I'm using an hdfs-sink-connector to consume Kafka's data into HDFS.
The Kafka connector writes data every 10 minutes, and sometimes the written file's size is really small; it varies from 2MB to 100MB. So, the written files actually waste my HDFS storage since each block size is 256MB.
The directory is created per date; so I wondered it would be great to merge many small files into one big file by daily batch. (I expected the HDFS will automatically divide one large file into block size as a result.)
I know there are many answers which say we could use spark's coalesce(1)
or repartition(1)
, but I worried about OOM error if I read the whole directory and use those functions; it might be more than 90GB~100GB if I read every file.

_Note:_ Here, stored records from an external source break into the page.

First-principles data

When hexagonal Ni2AgSn (#194) is calculated with DFT (LDA), the density of states within about 0.2 eV of the Fermi level is 0.608 states/eV per atom.

When monoclinic Ta2Nb2Pt (#8) (+2.4% uniaxial strain along [010]) is calculated with HISS, the density of states within about 0.2 eV of the Fermi level is 0.570 states/eV per atom, the energy relative to the unstrained cell is 5.012 meV/atom and the uniaxial stress, positive in tension is 4.135 GPa.

We ran HSE03 on ScTi4Cu (P4/mmm) and found that its density of states within about 0.2 eV of the Fermi level is 0.495 states/eV per atom.

When orthorhombic Cu2In (#63) (+1.5% biaxial strain in the (001) plane, other dimensions held) is calculated with DFT-PBEsol, the density of states within about 0.2 eV of the Fermi level is 0.283 states/eV per atom, the energy relative to the unstrained cell is 3.695 meV/atom and the mean in-plane stress, positive in tension is 2.594 GPa.

When rhombohedral MoV2C2 (#166) is calculated with DFT (r2SCAN), the density of states within about 0.2 eV of the Fermi level is 0.715 states/eV per atom, the Drude plasma energy (mean over directions) is 5.583 eV, the Drude plasma energy (in the basal plane) is 5.468 eV, the Drude plasma energy (along c) is 5.807 eV, the resistivity times mean free path, ρλ (mean over directions) is 6.838 10⁻¹⁶ Ω m² and the resistivity times mean free path, ρλ (in the basal plane) is 7.041 10⁻¹⁶ Ω m².

We ran DFT-PBEsol on monoclinic AgAl4 (#12) and found that its density of states within about 0.2 eV of the Fermi level is 0.349 states/eV per atom, its Drude plasma energy (mean over directions) is 9.011 eV and its resistivity times mean free path, ρλ (mean over directions) is 7.665 10⁻¹⁶ Ω m².

We ran hybrid DFT (HSE06) on monoclinic Ti2V3C4 (#12) (at 8 GPa) and found that its density of states within about 0.2 eV of the Fermi level is 0.290 states/eV per atom.

We ran DFT-PBEsol on tetragonal MgTaRu2 (#123) and found that its density of states within about 0.2 eV of the Fermi level is 0.564 states/eV per atom, its mean Fermi velocity is 4.638 10⁵ m/s, its shear modulus (Hill average) is 93.64 GPa, its Young's modulus (Hill average) is 240.0 GPa, its elastic constant C11 is 364.4 GPa and its elastic constant C12 is 136.3 GPa.

When rhombohedral Hf2AuC (#160) (on the lattice of Nb2AuC) is calculated with DFT (r2SCAN), the density of states within about 0.2 eV of the Fermi level is 0.792 states/eV per atom, the mean Fermi velocity is 3.221 10⁵ m/s, the Drude plasma energy (mean over directions) is 4.830 eV, the Drude plasma energy (in the basal plane) is 5.511 eV, the Drude plasma energy (along c) is 3.039 eV and the resistivity times mean free path, ρλ (mean over directions) is 9.331 10⁻¹⁶ Ω m².

We ran rev-vdW-DF2 on Zr3RhGa5 (P-62m) and found that its density of states within about 0.2 eV of the Fermi level is 0.391 states/eV per atom.

We ran r2SCAN+D3(BJ) on hexagonal LaAgAs (#194) and found that its density of states within about 0.2 eV of the Fermi level is 0.865 states/eV per atom.

We ran DFT (r2SCAN) on rhombohedral Zr3C2 (#167) and found that its density of states within about 0.2 eV of the Fermi level is 0.540 states/eV per atom.

We ran DFT (r2SCAN) on tetragonal Ta3Si (#139) and found that its density of states within about 0.2 eV of the Fermi level is 0.873 states/eV per atom, its Drude plasma energy (mean over directions) is 4.912 eV, its Drude plasma energy (in the basal plane) is 5.441 eV, its Drude plasma energy (along c) is 3.632 eV, its resistivity times mean free path, ρλ (mean over directions) is 10.43 10⁻¹⁶ Ω m² and its resistivity times mean free path, ρλ (in the basal plane) is 9.082 10⁻¹⁶ Ω m².

We ran DFT (r2SCAN) on Ti2AlC MAX phase and found that its density of states within about 0.2 eV of the Fermi level is 0.333 states/eV per atom.

We ran DFT-PBEsol on TaMo5 (P2/m) (-2% uniaxial strain along [100]) (remark: doubtful: it relaxed to a cell whose proportions differ from the given one's by over 8%) and found that its density of states within about 0.2 eV of the Fermi level is 0.504 states/eV per atom, its energy relative to the unstrained cell is 6.090 meV/atom and its uniaxial stress, positive in tension is -6.231 GPa.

Will 90~100GB in HDFS be allowed? Am I don't need to be worried about it? Could anyone let me know if there is a best practice for merging small HDFS files? Thanks!

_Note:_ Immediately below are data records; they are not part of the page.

Calculated properties

With PET-OMat-S (machine-learned potential), we obtain for mercury molybdenum fluoride (HgMoF6) (P6_3/mmc) (remark: doubtful: it relaxed to a cell whose proportions differ from the given one's by over 8%) a volume of 24.9 Å³/atom.
With LDA, we obtain for strontium platinum fluoride (SrPtF6) (Fm-3m) ((001) biaxial strain, ε = +3%) a volume of 20.3 Å³/atom.
Calculations on BiO12Sb7 (P1) with r²SCAN+D3(BJ) (remark: doubtful: it relaxed to a cell whose proportions differ from the given one's by over 8%) yield a volume of 16.5 Å³/atom.
Calculations on GeO8Sn2Zn2 (C2/m) with LDA yield a volume of 11.6 Å³/atom.
Calculations on the Ir-Mn compound IrMn (P4/mmm) ((001) biaxial strain, ε = +1%) with r2SCAN yield a volume of 13.8 Å³/atom. Experimentally, unstrained IrMn (P4/mmm) has a volume of 13.53 Å³/atom (diffraction).
With r2SCAN, we obtain for CuNiCo2O4 (P2/m) a volume of 9.6 Å³/atom.
With r2SCAN, we obtain for potassium actinium bismuth telluride (K2AcBiTe4) (P2/m) a volume of 39.6 Å³/atom.
Calculations on the Mo-Cu-Ru-Ni compound MoCu3RuNi3 (Cm) with SevenNet-0 (machine-learned potential) yield a volume of 12.3 Å³/atom.
Calculations on HfPd5 (Cmmm) with MACE-MPA-0 (machine-learned potential) yield a volume of 16.1 Å³/atom.
With PBEsol, we obtain for NaScBi2O6 (R3) a volume of 14.1 Å³/atom.
Calculations on the Ca-Sn-Bi compound CaSn2Bi2 (R-3m) ((10-10) biaxial strain, ε = -1%) with r2SCAN yield a volume of 32.2 Å³/atom.
Calculations on ordered CoSi0.5Ge0.5 (Cm) (uniaxial [001] strain of +1.6%) with r2SCAN yield a volume of 12.3 Å³/atom.
With OFR2, we obtain for the Cu-Cd compound Cu7Cd (Fm-3m) (at 20 GPa) a volume of 11.2 Å³/atom.
With r2SCAN, we obtain for Cu2HfHgS3Se (Cm) a volume of 21.9 Å³/atom.
With MACE-MPA-0 (machine-learned potential), we obtain for manganese gallium germanide (Mn5Ga2Ge) (I-4m2) ((001) biaxial strain, ε = -1%) (remark: not the ground state) a volume of 13.0 Å³/atom.
Calculations on BiGa2O8Sb (Immm) with MACE-MPA-0 (machine-learned potential) yield a volume of 11.8 Å³/atom.
With HSE06, we obtain for indium gallium zinc oxide (InGaZnO4) (R3m) a volume of 11.7 Å³/atom.
With PBEsol, we obtain for the Mo-Cr-Ga compound MoCr4Ga (F-43m) a volume of 12.4 Å³/atom.
Calculations on Hg2Mg3SSe4 (R3m) (uniaxial [0001] strain of +1.6%) with PET-MAD-S 1.6 (machine-learned potential) yield a volume of 27.2 Å³/atom.
Calculations on Nb2RuIrO8 (Imm2) (+1% biaxial strain in the (001) plane) with MACE-MPA-0 (machine-learned potential) yield a volume of 11.7 Å³/atom.
Calculations on Cu4ScSr2YZn4 (C2/m) with HSE06 yield a volume of 21.4 Å³/atom.
Calculations on BGeLiS4 (I-4) (ordering with I-4 symmetry, 78% of pairs unlike) with PET-OMat-S+D3(BJ) (machine-learned potential) yield a volume of 18.1 Å³/atom.
Calculations on CLiNO (Cmcm) with r²SCAN+D3(BJ) yield a volume of 10.1 Å³/atom.
With rSCAN, we obtain for Mg2As2O7 (P-1) a volume of 11.8 Å³/atom. When Mg2As2O7 (C2/m) is measured, the volume is 11.77 Å³/atom (diffraction).
With PET-OMAD-S (machine-learned potential), we obtain for AsGa2In2Sb3 (P4mm) a volume of 24.4 Å³/atom.
With PET-OMAD-S (machine-learned potential), we obtain for thortveitite-type In2O7Si2 (uniaxial [001] strain of +1.6%) a volume of 12.1 Å³/atom. In experiments on unstrained In2O7Si2 (C2/m), the volume is 11.89 Å³/atom (300 K, diffraction).
With r²SCAN+rVV10, we obtain for HgSSi (P3m1) a volume of 23.2 Å³/atom.
With SevenNet-0 (machine-learned potential), we obtain for the Ru-Pt compound Ru7Pt (P4/mmm) a volume of 14.2 Å³/atom.
With PBEsol, we obtain for Lu2Mo2C3 (C2/m) (-0.75% biaxial strain in the (001) plane) a volume of 13.6 Å³/atom.
With PBEsol, we obtain for Co2PdGeSi2 (P4/mmm) (at 3 GPa) a volume of 12.0 Å³/atom.
Calculations on the Ti-Al compound Ti3Al (P6_3/mmc) ((11-20) biaxial strain, ε = +0.5%) with MACE-MPA-0+D3(BJ) (machine-learned potential) yield a volume of 16.0 Å³/atom. In the lab, unstrained Ti3Al (P63/mmc) shows a volume of 16.72 Å³/atom (300 K, diffraction).
With MACE-MPA-0 (machine-learned potential), we obtain for the Ru-Fe-Co-Ga compound RuFeCoGa (P4/nmm) a volume of 12.7 Å³/atom.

CodePudding user response:
So, the written files actually waste my HDFS storage since each block size is 256MB.
HDFS doesn't "fill out" the unused parts of the block. So a 2MB file only uses 2MB on disk (well, 6MB if you account for 3x replication). The main concern with small files on HDFS is that billions of small files can cause problems.

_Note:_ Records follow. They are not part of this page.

Within r2SCAN+rVV10, triclinic K$_2$VSe$_2$S (P$\bar{1}$) is found to have a K 3p orbital occupancy per atom of 6.0, a VBM-referenced center of mass of the occupied K 3p partial DOS of -13.84 eV, a V 3d orbital occupancy per atom of 3.8, a VBM-referenced center of mass of the occupied V 3d partial DOS of -2.39 eV, a Se 4p orbital occupancy per atom of 4.9 and a VBM-referenced center of mass of the occupied Se 4p partial DOS of -2.16 eV.
monoclinic CaBeNbN$_3$ (P2$_1$/m) was studied in r²SCAN, where its Nb 4d orbital occupancy per atom equals 2.8, its VBM-referenced center of mass of the occupied Nb 4d partial DOS equals -3.76 eV, its N 2p orbital occupancy per atom equals 4.3 and its VBM-referenced center of mass of the occupied N 2p partial DOS equals -2.62 eV.
Within r²SCAN, YNi5Ge3 (Pnma) is found to have an Y 4d orbital occupancy per atom of 2.3, a centroid of the occupied Y 4d PDOS (E$_F$ = 0) of -3.06 eV, a Ni 3d orbital occupancy per atom of 8.9, a centroid of the occupied Ni 3d PDOS (E$_F$ = 0) of -2.12 eV, a Ge 4s orbital occupancy per atom of 1.4 and a centroid of the occupied Ge 4s PDOS (E$_F$ = 0) of -9.63 eV.
Ba2ZnB6O12 (P-1) was studied in r²SCAN, where its O 2p orbital occupancy per atom equals 5.0 and its VBM-referenced center of mass of the occupied O 2p partial DOS equals -3.27 eV.
orthorhombic V$_2$GaSn$_2$ (Cmce) was studied in r²SCAN, where its Sn 5s orbital occupancy per atom equals 1.4, its centroid of the occupied Sn 5s PDOS (E$_F$ = 0) equals -7.59 eV, its Sn 5p orbital occupancy per atom equals 2.7 and its centroid of the occupied Sn 5p PDOS (E$_F$ = 0) equals -3.52 eV.
Within r²SCAN, FeRh12B6 (Im-3) is found to have a Fe 3d orbital occupancy per atom of 6.3, a centroid of the occupied Fe 3d PDOS (E$_F$ = 0) of -4.16 eV, a Rh 4d orbital occupancy per atom of 8.2, a centroid of the occupied Rh 4d PDOS (E$_F$ = 0) of -3.10 eV, a B 2p orbital occupancy per atom of 2.3 and a centroid of the occupied B 2p PDOS (E$_F$ = 0) of -5.53 eV.
hexagonal Ti$_3$Rh$_2$Sn$_3$ (P$\bar{6}$2m) was studied in r²SCAN, where its Sn 5p orbital occupancy per atom equals 2.9 and its centroid of the occupied Sn 5p PDOS (E$_F$ = 0) equals -3.56 eV.
monoclinic Cu$_3$Zn$_2$ (C2/m) was studied in r²SCAN, where its Cu 3d orbital occupancy per atom equals 9.8, its centroid of the occupied Cu 3d PDOS (E$_F$ = 0) equals -3.28 eV, its Zn 3d orbital occupancy per atom equals 10 and its centroid of the occupied Zn 3d PDOS (E$_F$ = 0) equals -7.77 eV.
Y2Te4SO14 (P-1) was studied in r²SCAN, where its S 3p orbital occupancy per atom equals 1.2, its VBM-referenced center of mass of the occupied S 3p partial DOS equals -6.19 eV, its O 2p orbital occupancy per atom equals 5.0 and its VBM-referenced center of mass of the occupied O 2p partial DOS equals -2.56 eV.
rhombohedral Ca$_2$NiAl$_3$ (R$\bar{3}$m) was studied in r²SCAN, where its Ni 3d orbital occupancy per atom equals 8.9, its centroid of the occupied Ni 3d PDOS (E$_F$ = 0) equals -1.56 eV, its Al 3p orbital occupancy per atom equals 2.7 and its centroid of the occupied Al 3p PDOS (E$_F$ = 0) equals -2.60 eV.
orthorhombic La$_5$RhGa$_2$ (Pbam) was studied in r²SCAN, where its La 5d orbital occupancy per atom equals 2.1, its centroid of the occupied La 5d PDOS (E$_F$ = 0) equals -1.48 eV, its La 4f orbital occupancy per atom equals 0.1, its centroid of the occupied La 4f PDOS (E$_F$ = 0) equals -1.33 eV, its Rh 4d orbital occupancy per atom equals 8.2 and its centroid of the occupied Rh 4d PDOS (E$_F$ = 0) equals -2.90 eV.
tetragonal BaYAg$_2$ (P4/mmm) was studied in r²SCAN, where its Ba 5p orbital occupancy per atom equals 6.0, its centroid of the occupied Ba 5p PDOS (E$_F$ = 0) equals -14.28 eV, its Y 4d orbital occupancy per atom equals 2.2, its centroid of the occupied Y 4d PDOS (E$_F$ = 0) equals -1.86 eV, its Ag 4d orbital occupancy per atom equals 9.8 and its centroid of the occupied Ag 4d PDOS (E$_F$ = 0) equals -5.09 eV.
Within r²SCAN, cubic ScPdCu$_4$ (F$\bar{4}$3m) is found to have a Sc 3d orbital occupancy per atom of 1.9, a centroid of the occupied Sc 3d PDOS (E$_F$ = 0) of -2.47 eV, a Pd 4d orbital occupancy per atom of 9.4, a centroid of the occupied Pd 4d PDOS (E$_F$ = 0) of -2.91 eV, a Cu 3d orbital occupancy per atom of 9.7 and a centroid of the occupied Cu 3d PDOS (E$_F$ = 0) of -3.24 eV.
orthorhombic Y$_6$MgNi$_2$ (Immm) was studied in r²SCAN, where its Y 4d orbital occupancy per atom equals 2.2, its centroid of the occupied Y 4d PDOS (E$_F$ = 0) equals -1.30 eV, its Ni 3d orbital occupancy per atom equals 8.9 and its centroid of the occupied Ni 3d PDOS (E$_F$ = 0) equals -2.02 eV.
Within r²SCAN, monoclinic Ni$_2$FeSe$_4$ (C2/m) is found to have a Ni 3d orbital occupancy per atom of 8.6, a centroid of the occupied Ni 3d PDOS (E$_F$ = 0) of -2.58 eV, a Fe 3d orbital occupancy per atom of 6.4, a centroid of the occupied Fe 3d PDOS (E$_F$ = 0) of -3.72 eV, a Se 4p orbital occupancy per atom of 4.6 and a centroid of the occupied Se 4p PDOS (E$_F$ = 0) of -3.72 eV.
Within r2SCAN+rVV10, C7H5ON (P-1) is found to have a N 2p orbital occupancy per atom of 3.5 and a VBM-referenced center of mass of the occupied N 2p partial DOS of -3.63 eV.
tetragonal TaRu$_5$Ga$_4$ (P4/mmm) was studied in r²SCAN, where its Ga 4p orbital occupancy per atom equals 2.0 and its centroid of the occupied Ga 4p PDOS (E$_F$ = 0) equals -3.98 eV.
tetragonal SrNi$_2$GeP (I4mm) was studied in r²SCAN, where its Ni 3d orbital occupancy per atom equals 8.9, its centroid of the occupied Ni 3d PDOS (E$_F$ = 0) equals -2.23 eV, its Ge 4s orbital occupancy per atom equals 1.6, its centroid of the occupied Ge 4s PDOS (E$_F$ = 0) equals -9.04 eV, its Ge 4p orbital occupancy per atom equals 3.3 and its centroid of the occupied Ge 4p PDOS (E$_F$ = 0) equals -3.22 eV.
Within r²SCAN, orthorhombic Mg$_3$PdAg (Cmcm) is found to have a Pd 4d orbital occupancy per atom of 9.7, a centroid of the occupied Pd 4d PDOS (E$_F$ = 0) of -3.08 eV, an Ag 4d orbital occupancy per atom of 9.9 and a centroid of the occupied Ag 4d PDOS (E$_F$ = 0) of -5.54 eV.
La2CuZn4Si3 (P-4m2) was studied in r²SCAN, where its La 5d orbital occupancy per atom equals 2.6, its centroid of the occupied La 5d PDOS (E$_F$ = 0) equals -2.79 eV, its La 4f orbital occupancy per atom equals 0.2, its centroid of the occupied La 4f PDOS (E$_F$ = 0) equals -1.99 eV, its Cu 3d orbital occupancy per atom equals 9.8 and its centroid of the occupied Cu 3d PDOS (E$_F$ = 0) equals -3.05 eV.
Within r2SCAN+U, tetragonal Bi$_2$ZnMnO$_6$ (P4mm) is found to have a Mn 3d orbital occupancy per atom of 4.8, a VBM-referenced center of mass of the occupied Mn 3d partial DOS of -4.06 eV, an O 2p orbital occupancy per atom of 5.0 and a VBM-referenced center of mass of the occupied O 2p partial DOS of -3.02 eV.
Within r2SCAN+U, triclinic Mn$_2$O(PO$_4$) (P$\bar{1}$) is found to have a Mn 3d orbital occupancy per atom of 5.0, a VBM-referenced center of mass of the occupied Mn 3d partial DOS of -3.37 eV, a P 3p orbital occupancy per atom of 1.0, a VBM-referenced center of mass of the occupied P 3p partial DOS of -6.44 eV, an O 2p orbital occupancy per atom of 5.1 and a VBM-referenced center of mass of the occupied O 2p partial DOS of -4.17 eV.
tetragonal Ni$_2$RuGa$_3$ (P4/mmm) was studied in r²SCAN, where its Ni 3d orbital occupancy per atom equals 8.9, its centroid of the occupied Ni 3d PDOS (E$_F$ = 0) equals -2.22 eV, its Ru 4d orbital occupancy per atom equals 7.6, its centroid of the occupied Ru 4d PDOS (E$_F$ = 0) equals -2.42 eV, its Ga 4s orbital occupancy per atom equals 1.0 and its centroid of the occupied Ga 4s PDOS (E$_F$ = 0) equals -7.86 eV.
Within r2SCAN+rVV10, LaAuSb2 (I4/mmm) is found to have a Sb 5s orbital occupancy per atom of 1.6, a centroid of the occupied Sb 5s PDOS (E$_F$ = 0) of -9.30 eV, a Sb 5p orbital occupancy per atom of 3.5 and a centroid of the occupied Sb 5p PDOS (E$_F$ = 0) of -2.72 eV.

I worried about OOM error if I read the whole directory and use those functions
Spark may be an in-memory processing framework, but it still works if the data doesn't fit into memory. In such situations processing spills over onto disk and will be a bit slower.
Will 90~100GB in HDFS be allowed?
That is absolutely fine - this is big data after all. As you noted, the actual file will be split into smaller blocks in the background (but you won't see this unless you use hadoop fsck
).